Our centuries-long obsession with sea monster tales surely stems out of our mutual respect and fear of the old grey widow-maker. Fantastic, well, fish tales do highlight the public’s continuing fascination with the ocean and its inhabitants. Throughout history, humans have populated the inky depths with all sorts of fantastical creatures. It’s almost a cliché at this point to say that we know more about the surface of the moon than we do about the bottom of our oceans, even if it’s true. The fishy denizens of the inky depths do look monstrous (or at the very least like mangled Muppet characters), even if most of them aren’t much bigger than your forearm.

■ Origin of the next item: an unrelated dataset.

DFT results

| Formula | Space group | System | Method | Result |
|---|---|---|---|---|
| Ta4VPd | No. 38 | +3% uniaxial strain along [100], other dimensions held | r2SCAN meta-GGA | mean distance to the nearest neighbour 2.735 Å; shortest distance from Ta to its first shell of neighbours 2.674 Å; longest distance from Ta to its first shell of neighbours 3.351 Å |
| NiPbH6 | No. 166 | +2.4% biaxial strain in the (10-10) plane, other dimensions held | HSE06 hybrid DFT | mean distance to the nearest neighbour 1.631 Å; shortest distance from Ni to its first shell of neighbours 1.491 Å; longest distance from Ni to its first shell of neighbours 1.492 Å |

Our fascination persists, even in an age of comprehensive oceanic research. Whenever anything unusual washes up on a beach, the incident immediately becomes the subject of much media attention. On December 13, 2016, the New Zealander residents of Auckland’s Muriwai Beach woke up to discover that a monster had come to town. Overnight, a writhing mass of flesh straight out of Lovecraft washed up on the bleak grey shorelines. Onlookers could only describe the anomalous entity as “alive;” the huge, unidentifiable lump appeared to be covered in what looked like a morass of shaggy, soggy black fur and encrusted with a colony of opportunistic barnacles. “It’s got a putrid smell when you’re downwind,” said Muriwai resident Rani Timoti in an interview, “and when you look closely, it looks like wiggling worms.” What else is there to say?
The press – who can’t resist a good alliterative title when they see one –immediately dubbed the object the “Muriwai Monster.” Online commentators struggled to identify just what the heck this alien-looking object could be; various internet explanations included a chunky blob of whale flesh, a Rastafarian sea monster, and even (of course) an alien time machine. So does the Muriwai Monster finally offer proof of sea monsters? Not quite. General scientific consensus holds that the “monster” is probably a mass of waterlogged driftwood. It seems likely that the Monster began life as a tree that washed away and sunk into the ocean. Colonies of highly-adapted wood-eating worms saw a pulpy feast and chowed down. Over the years, their presence attracted other animals. The tree probably returned to the surface after a spate of violent seismic activity – the 7.6 earthquakes that upheaved slabs of seabed probably brought the would-be monster with them.
The shaggy “hair” actually belonged to gooseneck barnacles. These unique creatures are among the only truly sessile organisms on the planet – once they latch onto any surface, they immediately anchor themselves down with organic “cement,” remaining there for the rest of their life. The ocean is a vast and precious resource, and even though the real ocean may be a little short on krakens or Rastafarian lumps of flesh, it’s home to billions of equally wonderful and awe-inspiring species who should be afforded the same respect as the monsters we mentally construct for our own amusement.